WHAT THE TASK REQUIRES:
Set down, exactly, every line from the top of the listing through the one holding "[PET-MAD-S 1.6+D3(BJ) (machine-learned".

SUPPLIED RECORDS:
First-principles data

[r2SCAN meta-GGA] tetragonal TiGeSe (#129), ε = +1% along [100], all other strain components zero: calculated energy band gap = 0.00 eV
[DFT (PBEsol)] moganite (silicon(IV) oxide), ε = +3% along [100], all other strain components zero: strain energy Es = 1.787 meV per atom, tension-positive uniaxial stress = 2.043 GPa
[r²SCAN+D3(BJ)] PtNb2Se6 (C2/m): calculated density = 7.169 g/cm^3, average nearest-neighbor distance ⟨dNN⟩ = 2.539 Å, cell parameter a = 13.40 Å, lattice parameter b = 3.552 Å, c = 8.622 Å, lattice parameter β (conventional cell) = 105.3 °
[r2SCAN meta-GGA] orthorhombic ThSeF2 (#59), at the lattice parameters of ThSF2: bulk modulus = 152 GPa
[HSE06 hybrid DFT] LaInS2 (R-3m), +3% biaxial strain in the (0001) plane, other dimensions held: calculated smallest direct gap = 2.681 eV, hole conductivity effective mass (directional harmonic mean) = 0.370 m_0, strain energy Es = 15.88 meV per atom, average in-plane stress (tensile positive) = 2.780 GPa
[DFT-LDA] rhombohedral SnGe3C6 (#160): volume per atom = 11.3 A^3/atom
[PET-OMAD-S (machine-learned potential)] trigonal Pb6SSe3Te2 (#156): Hill shear modulus = 22.34 GPa, Hill-averaged Young's modulus = 57.79 GPa, elastic modulus C11 = 75.75 GPa, elastic modulus C12 = 25.07 GPa, elastic modulus C13 = 39.38 GPa, elastic modulus C33 = 60.12 GPa
[DFT-LDA] monoclinic Cu4TlRbCl4I2 (#6): conduction-band effective mass = 0.69 m_0
[PET-MAD-S 1.6 (machine-learned potential)] monoclinic AgIrS4 (#10): bulk modulus = 59 GPa
[DFT (PBEsol)] tetragonal Co4Fe4N (#139), under +2.4% shear between [110] and [001]: magnetic moment per atom = 1.74 μ_B/atom
[r2SCAN meta-GGA] monoclinic PdPtGeSi (#6): shortest Pt–neighbor distance in the first coordination shell = 2.400 Å, largest Pt–ligand distance in the first coordination shell = 3.079 Å
[r2SCAN meta-GGA] tetragonal La5BaS8 (#82): elastic modulus C33 = 125.8 GPa, elastic modulus C44 = 31.97 GPa, VRH Poisson's ratio = 0.299, longitudinal wave velocity of the polycrystalline aggregate = 4.684 km/s, aggregate shear-wave velocity VS = 2.510 km/s, Debye temperature ΘD from the average sound velocity = 286.1 K
[PET-MAD-S 1.6+D3(BJ) (machine-learned potential)] triclinic Cd2SiGeP3Bi (#1): volume per atom = 23.9 A^3/atom
[HSE06 hybrid DFT] monoclinic In2Te (#8) (remark: doubtful): average DOS within approximately ±0.2 eV of the Fermi level = 0.169 states/eV per atom
[DFT-LDA] Au5Co (Cmmm): magnetic moment per atom = 0.27 μ_B/atom
[PET-OMat-S (machine-learned potential)] Au7AgPdSn3 (Imm2): formation energy per atom = -0.12 eV per atom
[PET-OMat-S (machine-learned potential)] tetragonal Sc5Sb4Se (#87): lowest Γ-point phonon frequency excluding acoustic modes (imaginary reported as negative) = 63.62 cm^-1
[AM05] monoclinic Cd3Zn2SeTe4 (#8): hole conductivity effective mass (directional harmonic mean) = 0.176 m_0
[r2SCAN meta-GGA] hexagonal Ag3Ni2Y3 (#189), -1% (0001) biaxial strain (remark: doubtful: the average over energy may be far from the value at the Fermi level itself, and can even change the other way): average DOS within approximately ±0.2 eV of the Fermi level = 0.663 states/eV per atom
[r²SCAN+rVV10] tetragonal Ni2RuCdC (#123), under uniaxial strain of +1.5% in the [100] direction: volume per atom = 12.0 A^3/atom
[PET-OMAD-S (machine-learned potential)] Ga5Sb2AsTe3 (Pmm2): lowest Γ-point phonon frequency excluding acoustic modes (imaginary reported as negative) = 30.84 cm^-1
[rVV10] orthorhombic SnFI (#62) (remark: doubtful): conduction-band effective mass = 0.54 m_0
[HSE06 hybrid DFT] monoclinic Ag4Y4Se3STe4 (#6): formation energy per atom = -1.30 eV per atom
[MS2] orthorhombic SnZnCdO4 (#51), ε = -3% along [001], all other strain components zero: calculated energy band gap = 0.90 eV
[revTPSS] tetragonal Al2CuPSe2 (#119) (remark: doubtful: it includes the strain energy of another functional's geometry): formation energy per atom = -0.56 eV per atom
[HSE06 hybrid DFT] rhombohedral Zn5MgSe6 (#146), at the lattice parameters of MgCd5Se6: calculated energy band gap = 1.77 eV
[HSE06 hybrid DFT] monoclinic FePTe (#14): calculated energy band gap = 1.89 eV
[r²SCAN+D3(BJ)] SnS2 (R-3m), +1.5% biaxial strain in the (10-10) plane: lattice strain Δd/d0 of the (10-10) planes = -0.499 %
[r2SCAN meta-GGA] HfSn3O8 (C222): calculated density = 6.669 g/cm^3, average nearest-neighbor distance ⟨dNN⟩ = 2.052 Å, cell parameter a = 5.637 Å, lattice parameter b = 10.39 Å, c = 5.636 Å, ⟨d⟩ from the Sn site to its 6 NNs = 2.069 Å
[SCAN+rVV10] cubic AlRuCrHf (#216), AFM ↑↑↓↓: largest local magnetic moment (spin contribution) = 2.840 Bohr magnetons, energy relative to the ferromagnetically initialized state = 213.3 meV per Cr atom
[HSE06 hybrid DFT] cubic Pt2Nb (#227): bulk modulus = 268 GPa
[MACE-MPA-0 (machine-learned potential)] Cu2CdSiSe3Te (Cm): Hill shear modulus = 19.59 GPa, Hill-averaged Young's modulus = 52.28 GPa, VRH Poisson's ratio = 0.335, longitudinal wave velocity of the polycrystalline aggregate = 3.845 km/s, aggregate shear-wave velocity VS = 1.917 km/s, Debye temperature ΘD from the average sound velocity = 220.1 K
Crystal & Space group & Case & measured & Functional & Remark & Result \\
\hline
orthorhombic ZrHfSiO6 & No. 17 & ordering with P2221 symmetry, 0% of pairs unlike & - & MACE-MPA-0 (machine-learned potential) & - & relative energy E_rel (reference: P2 ordering) 1.388 meV per atom \\
monoclinic In2GaP3 & No. 8 & - & - & GGA-PBE & - & aggregate compressional wave velocity VP 5.006 km/s; polycrystalline transverse sound velocity 2.832 km/s; θD from the mean sound velocity 322.9 K \\
ZrWO5 & I4mm & - & - & r²SCAN & doubtful & hole effective mass mh* harmonically averaged over directions 1.580 m₀ \\
V2W3N5 & P-6m2 & -1.2% uniaxial strain along [0001] & - & PET-MAD-S 1.6 (machine-learned potential) & - & strain energy Es 2.761 meV per atom; uniaxial stress (tension positive) -7.578 GPa \\
TiMoN2 & P-6m2 & - & - & GGA-PBEsol & - & density of states within about 0.4 eV of the Fermi energy 0.469 states/eV per atom; DOS spin polarization near EF 2.75 %; maximum local spin moment 0.455 μB \\
GeBiSbSe4 & R3m & - & - & rev-vdW-DF2 & - & enthalpy of formation -0.30 eV/atom \\
Ge4SSe3 & Pm & -1% biaxial strain in the (001) plane & GeS0.25Se0.75 (alloy, Pnma): band gap = 1.27 eV (nanostructure, diffuse reflectance) & LDA & - & calculated E_gap 0.51 eV \\
tetragonal InBiGe2P4 & No. 82 & - & - & PET-OMat-S (machine-learned potential) & without LO-TO splitting & highest-frequency Γ mode without LO–TO splitting 324 cm^-1 \\
MoRh & R-3m & +1% biaxial strain in the (0001) plane & - & GGA-PBEsol & - & lattice strain perpendicular to the (0001) planes -0.542 % \\
W2S3Se & P3m1 & - & - & PBE+D3(BJ) & - & mean atomic volume 18.0 A^3/atom \\
rhombohedral MgSeO & No. 146 & - & - & r²SCAN & - & calculated E_gap 1.72 eV \\
orthorhombic KCrVO5 & No. 31 & - & - & PBE+U & - & maximum local spin moment 2.060 μB \\
AlN & - & sheet & - & PBE0@PBE & - & ionization energy 6.62 eV \\
Si3CGe2 & P3m1 & +0.75% biaxial strain in the (0001) plane & - & GGA-PBEsol & - & a 3.670 Å; unit-cell edge length c 9.086 Å; mass density 3.785 g/cm3; average nearest-neighbour interatomic distance 2.158 Å; shortest C nearest-neighbour distance 1.904 Å; distance from carbon to the furthest atom in its first coordination sphere 1.904 Å \\
monoclinic HfNiSi4 & No. 13 & - & - & r²SCAN & - & density of states within about 0.4 eV of the Fermi energy 0.282 states/eV per atom \\
orthorhombic AgNbO3 & No. 63 & -0.5% axial strain in the [001] direction & unstrained AgNbO3 (Pbcm): volume = 12.15 Å³/atom (292 K, diffraction) & PET-OMAD-S (machine-learned potential) & - & mean atomic volume 11.9 A^3/atom \\
CdMg2Bi2 & P-3m1 & - & - & PET-OMat-S (machine-learned potential) & - & elastic tensor component C44 11.52 GPa; ν (Hill average) 0.435; aggregate compressional wave velocity VP 2.625 km/s; polycrystalline transverse sound velocity 0.891 km/s; θD from the mean sound velocity 97.47 K \\
cubic Dy2IrNi & No. 225 & +1% axial strain in the [001] direction & - & r²SCAN & - & calculated E_gap 0.00 eV \\
MnBiSbTe4 & - & sheet, biaxial strain ε∥ = +2.4% & - & HSE & - & maximum local spin moment 4.473 μB \\
trigonal ZrMoN2 & No. 164 & - & - & GGA-PBEsol & - & a 2.938 Å; unit-cell edge length c 5.808 Å; mass density 8.228 g/cm3; average nearest-neighbour interatomic distance 2.207 Å \\
TiTaN2 & P4/mmm & +3% biaxial strain in the (001) plane, other dimensions held & - & AM05 & - & calculated E_gap 0.00 eV \\
W6PtCo & Pm-3 & - & - & revPBE & doubtful: it includes the strain energy of another functional's geometry & enthalpy of formation 0.13 eV/atom \\
monoclinic YScIn2N4 & No. 8 & sheared by +3% between the [001] and [010] axes & - & HSE & - & calculated E_gap 2.12 eV \\
tetragonal Sr2TiSnO6 & No. 123 & - & - & vdW-DF-cx & - & mean atomic volume 12.8 A^3/atom \\
vacancy-ordered double perovskite Cs2SnCl6 & - & - & optical gap = 4.89 eV (powder, diffuse reflectance) & GGA-PBE & - & calculated E_gap 2.67 eV \\
tetragonal YSc2InN4 & No. 123 & - & - & LDA & - & elastic tensor component C44 126.1 GPa; ν (Hill average) 0.234; aggregate compressional wave velocity VP 7.933 km/s; polycrystalline transverse sound velocity 4.674 km/s; θD from the mean sound velocity 671.3 K \\
tetragonal Li2FeCoP2 & No. 115 & biaxial ε∥ = -1%, (001) plane & - & CHGNet 0.3.0 (machine-learned potential) & - & mean atomic volume 12.8 A^3/atom \\
rhombohedral AgTaO3 & No. 167 & - & AgTaO3 (perovskite type): density = 9.244 g/cm³ (X-ray cell volume) & LDA & - & mass density 9.588 g/cm3; average nearest-neighbour interatomic distance 2.046 Å; a 5.421 Å; unit-cell edge length c 13.75 Å; ⟨dNN⟩ (Ag site, 3-fold coordination) 2.302 Å \\
rhombohedral ordered In0.5Al0.5As0.5Sb0.5 & No. 160 & -1.5% axial strain in the [0001] direction & - & PBE+D3(BJ) & - & strain energy Es 1.860 meV per atom; uniaxial stress (tension positive) -1.359 GPa \\
monoclinic Ta2WTiO8 & No. 6 & - & - & GGA-PBE & - & density of states within about 0.4 eV of the Fermi energy 0.479 states/eV per atom \\
tetragonal BaCdAsF & No. 129 & - & - & GGA-PBEsol & without LO-TO splitting & highest-frequency Γ mode without LO–TO splitting 250 cm^-1 \\
tetragonal ordered Cd0.5Hg0.5Se & No. 115 & - & - & PET-MAD-S 1.6 (machine-learned potential) & - & VRH shear modulus G 13.71 GPa; VRH-averaged elastic modulus E 37.48 GPa; elastic tensor component C11 69.68 GPa; elastic tensor component C12 29.65 GPa; elastic tensor component C13 41.98 GPa; elastic tensor component C33 56.44 GPa \\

ANSWER SECTION:
First-principles data

[r2SCAN meta-GGA] tetragonal TiGeSe (#129), ε = +1% along [100], all other strain components zero: calculated energy band gap = 0.00 eV
[DFT (PBEsol)] moganite (silicon(IV) oxide), ε = +3% along [100], all other strain components zero: strain energy Es = 1.787 meV per atom, tension-positive uniaxial stress = 2.043 GPa
[r²SCAN+D3(BJ)] PtNb2Se6 (C2/m): calculated density = 7.169 g/cm^3, average nearest-neighbor distance ⟨dNN⟩ = 2.539 Å, cell parameter a = 13.40 Å, lattice parameter b = 3.552 Å, c = 8.622 Å, lattice parameter β (conventional cell) = 105.3 °
[r2SCAN meta-GGA] orthorhombic ThSeF2 (#59), at the lattice parameters of ThSF2: bulk modulus = 152 GPa
[HSE06 hybrid DFT] LaInS2 (R-3m), +3% biaxial strain in the (0001) plane, other dimensions held: calculated smallest direct gap = 2.681 eV, hole conductivity effective mass (directional harmonic mean) = 0.370 m_0, strain energy Es = 15.88 meV per atom, average in-plane stress (tensile positive) = 2.780 GPa
[DFT-LDA] rhombohedral SnGe3C6 (#160): volume per atom = 11.3 A^3/atom
[PET-OMAD-S (machine-learned potential)] trigonal Pb6SSe3Te2 (#156): Hill shear modulus = 22.34 GPa, Hill-averaged Young's modulus = 57.79 GPa, elastic modulus C11 = 75.75 GPa, elastic modulus C12 = 25.07 GPa, elastic modulus C13 = 39.38 GPa, elastic modulus C33 = 60.12 GPa
[DFT-LDA] monoclinic Cu4TlRbCl4I2 (#6): conduction-band effective mass = 0.69 m_0
[PET-MAD-S 1.6 (machine-learned potential)] monoclinic AgIrS4 (#10): bulk modulus = 59 GPa
[DFT (PBEsol)] tetragonal Co4Fe4N (#139), under +2.4% shear between [110] and [001]: magnetic moment per atom = 1.74 μ_B/atom
[r2SCAN meta-GGA] monoclinic PdPtGeSi (#6): shortest Pt–neighbor distance in the first coordination shell = 2.400 Å, largest Pt–ligand distance in the first coordination shell = 3.079 Å
[r2SCAN meta-GGA] tetragonal La5BaS8 (#82): elastic modulus C33 = 125.8 GPa, elastic modulus C44 = 31.97 GPa, VRH Poisson's ratio = 0.299, longitudinal wave velocity of the polycrystalline aggregate = 4.684 km/s, aggregate shear-wave velocity VS = 2.510 km/s, Debye temperature ΘD from the average sound velocity = 286.1 K
[PET-MAD-S 1.6+D3(BJ) (machine-learned potential)] triclinic Cd2SiGeP3Bi (#1): volume per atom = 23.9 A^3/atom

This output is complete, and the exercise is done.